### Reading text
From: Roland Scheidegger <sroland@vmware.com>
Date: Tue, 24 Mar 2020 18:54:06 +0000 (+0100)
Subject: gallium/util: Add back (and rename) util_float_to_half implementation
X-Git-Tag: upstream/20.1.8~2073
X-Git-Url: http://review.tizen.org/git/?a=commitdiff_plain;h=3cbcb1b73e5f764ed87fdcd1dea8a921e73bfd82;p=platform%2Fupstream%2Fmesa.git

gallium/util: Add back (and rename) util_float_to_half implementation

This implementation was removed by 8b8af6d3 ("gallium/util: Switch
util_float_to_half to _mesa_float_to_half()'s impl.")
It was not actually broken, but _mesa_float_to_half() implements
round-to-nearest-even, whereas util_float_to_half() implemented
round-to-zero. So rename it appropriately.
GL actually never cares about rounding (except a broken piglit test),
however d3d10 very much does and requires RTZ for float to half
conversion. Moreover, apparently at least radeon gpus actually always
do RTZ when doing RT writes (and I'd suspect for shader image writes
as well). Hence it seems appropriate to hook up this rtz function to
the format instead. This will cause llvmpipe and softpipe to use rtz
rounding for clears with half float formats, and softpipe would use rtz
behavior for rt writes as well (llvmpipe has that hardcoded), not sure
if "real" hw drivers hit this function for much.
(For shader opcodes would still need to figure out what rounding to use
appropriately, but this is a question for another day.)
Note should probably unify with _mesa_float_to_float16_rtz. Unclear at
this point which one is better, so just restore previous function here.

Reviewed-by: Marek Olšák <marek.olsak@amd.com>
Tested-by: Marge Bot <https://gitlab.freedesktop.org/mesa/mesa/-/merge_requests/4312>
Part-of: <https://gitlab.freedesktop.org/mesa/mesa/-/merge_requests/4312>
---

diff --git a/src/gallium/auxiliary/util/u_half.h b/src/gallium/auxiliary/util/u_half.h
index a107dcb..bbcc843 100644
--- a/src/gallium/auxiliary/util/u_half.h
+++ b/src/gallium/auxiliary/util/u_half.h
@@ -50,6 +50,63 @@ util_float_to_half(float f)
    return _mesa_float_to_half(f);
 }
 
+static inline uint16_t
+util_float_to_half_rtz(float f)
+{
+   uint32_t sign_mask  = 0x80000000;
+   uint32_t round_mask = ~0xfff;
+   uint32_t f32inf = 0xff << 23;
+   uint32_t f16inf = 0x1f << 23;
+   uint32_t sign;
+   union fi magic;
+   union fi f32;
+   uint16_t f16;
+
+   magic.ui = 0xf << 23;
+
+   f32.f = f;
+
+   /* Sign */
+   sign = f32.ui & sign_mask;
+   f32.ui ^= sign;
+
+   if (f32.ui == f32inf) {
+      /* Inf */
+      f16 = 0x7c00;
+   } else if (f32.ui > f32inf) {
+      /* NaN */
+      f16 = 0x7e00;
+   } else {
+      /* Number */
+      f32.ui &= round_mask;
+      f32.f  *= magic.f;
+      f32.ui -= round_mask;
+      /*
+       * XXX: The magic mul relies on denorms being available, otherwise
+       * all f16 denorms get flushed to zero - hence when this is used
+       * for tgsi_exec in softpipe we won't get f16 denorms.

### Task statement
Answer these questions about the commit text above:
1. Which rounding mode does _mesa_float_to_half() implement?
2. Who is listed as the reviewer of the change?
3. What value does util_float_to_half_rtz assign to f16 when the input is NaN?

### Source material
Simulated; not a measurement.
{"formula": "BaAu2P4", "space_group": "Fddd", "property": "point defect", "of": {"defect": "Ba vacancy"}, "method": {"name": "r²SCAN supercell at one k-point, searched from several starting structures in PBEsol, corrected for its size, and set against HSE06's band edges", "program": "VASP 6.6.1, with our DFT code for the band edges and the permittivity, and pydefect 0.10.1 for the correction", "known_error": "This sort of defect wasn't checked systematically, but donors' levels deeper than 0.1 eV were 0.4 eV from measured ones on average, and anion vacancies' 0.6 eV; formation energies were 0.5 eV off for Schottky and Frenkel pairs, nearly all in halides, and a like calculation of neutral oxygen vacancies was 0.8 eV off."}, "notes": ["Charges from +2 to −2 were calculated, in a supercell of 56 atoms whose images lie 11.1 Å apart. There, at one mean-value k-point, away from Γ, VASP relaxed eight defect structures with PBEsol, and then, with r²SCAN, the best at each charge that the defect held. A relaxation stops, often at its first step in the second functional, once it is predicted to gain under 4 meV more in the first or 8 meV in the second, and that gain is counted. One that runs out of steps may have up to 50 meV left. The size correction (after Kumagai and Oba) uses a static permittivity of 14 to 24 by axis."], "caution": "Some of these results are doubtful; see the notes after them.", "values": {"host_band_gap_eV": 0.69, "stable_charges": [-1, -2], "further_charges_may_be_stable": true, "transition_levels": [{"charges": "-1/-2", "above_valence_band_eV": null, "below_conduction_band_eV": null}], "formation_energy_with_fermi_level_at_valence_band_top_eV": {"-1": null, "-2": 1.75}, "formation_energy_with_fermi_level_in_mid_gap_eV": 1.07, "growth_for_these_energies": {"favours_the_defect": "most", "chemical_potentials_from_elements_at_0_K_eV": {"Ba": -3.18}, "in_equilibrium_with": ["solid Au₂P₃ from the Materials Project", "solid Ba₃P₁₄ from the Materials Project"]}, "opposite_growth": {"chemical_potentials_from_elements_at_0_K_eV": {"Ba": -2.63}, "in_equilibrium_with": ["solid BaP₃ from the Materials Project", "solid BaAuP from the Materials Project"], "adds_to_formation_energy_eV": 0.55}}, "structure": {"origin_choice": 2, "cell": {"a": 6.456, "b": 9.061, "c": 22.313}, "sites": [["Ba", "8a", 0.125, 0.125, 0.125], ["Au", "16g", 0.125, 0.125, 0.2892], ["P", "32h", 0.0638, 0.0116, 0.546]], "relaxed_in": "r²SCAN", "starting_structure": "a measured one from the Crystallography Open Database"}, "ground_state": {"method": "r²SCAN", "program": "our DFT code", "energy_above_hull_meV_per_atom": 0, "magnetic_order": "none"}, "notes_on_the_results": {"notes": ["Aligned by the mean electrostatic potential, HSE06's valence-band top lies 0.24 eV below r²SCAN's, and its conduction-band bottom 0.01 eV below r²SCAN's, whose gap is 0.46 eV with the supercell's settings. These values leave out spin–orbit coupling, which widens the ground state's gap by 0.05 eV. Unless it is said below, a deep level stays put while those edges move, so its depth changes by that edge's shift.", "The level (−1/−2) isn't settled: at a charge of −1, its hole might trap itself in so polar a crystal, and no distortion that would trap it was calculated. It isn't known whether the defect can turn positive.", "At a charge of −2, its 6 nearest Au (at first 3.38 to 3.66 Å away) move about 0.1 Å inwards, and its 8 nearest P (at first 3.49 to 3.94 Å away) move by under 0.05 Å on average.", "These further numbers aren't settled. With a calculated band mass of 0.26 free-electron masses, a hydrogen-like model would bind the hole at a charge of −1 by roughly 0.039 eV.", "Whether a charge more positive than −1 is stable isn't known, since that turns on an energy that this method can't give.", "These numbers aren't settled, and are only for information. With the Fermi level at the valence-band top, the formation energy came out at 1.70 eV or less at a charge of 0 and 1.71 eV or less at −1. A bound isn't a run's energy, but that of the next charge with a weakly bound carrier added.", "The remaining notes are on the crystal's structure and ground state.", "In r²SCAN, a gap as narrow as this crystal's is often half the real one, or less."]}, "run_times": {"this_property": ["Our DFT code, r²SCAN single point (14 atoms, 32 k-points): 8 s on 4 vCPUs (AMD EPYC).", "Our DFT code, HSE06 single point with band energies (14 atoms, 63 k-points, bands at 5 k-points): 3.9 min on 16 vCPUs (AMD EPYC).", "Our DFT code, r²SCAN single point with band energies (14 atoms, 72 k-points, bands at 4 k-points): 14 s on 4 vCPUs (AMD EPYC).", "Our DFT code, r²SCAN DFPT Γ-point phonons, permittivity and Born charges with their ground state (14 atoms, 96 k-points, 280-point k-mesh for the density and further k-points of its own for the field's response): 2.0 min on 16 vCPUs (AMD EPYC).", "Our DFT code, r²SCAN DFPT Γ-point phonons with their ground state (14 atoms, 297 k-points): 1.8 min on 16 vCPUs (AMD EPYC).", "pydefect, finite-size charge corrections, 7 runs: 2 to 3 s each on 4 vCPUs (AMD EPYC), summing to 15 s.", "Its runs, timed or not, include those on the perfect crystal, and any on an element, but not those behind its hull of competing phases."]}}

### Result below
1. Round-to-nearest-even.
2. Marek Olšák.
3. 0x7e00.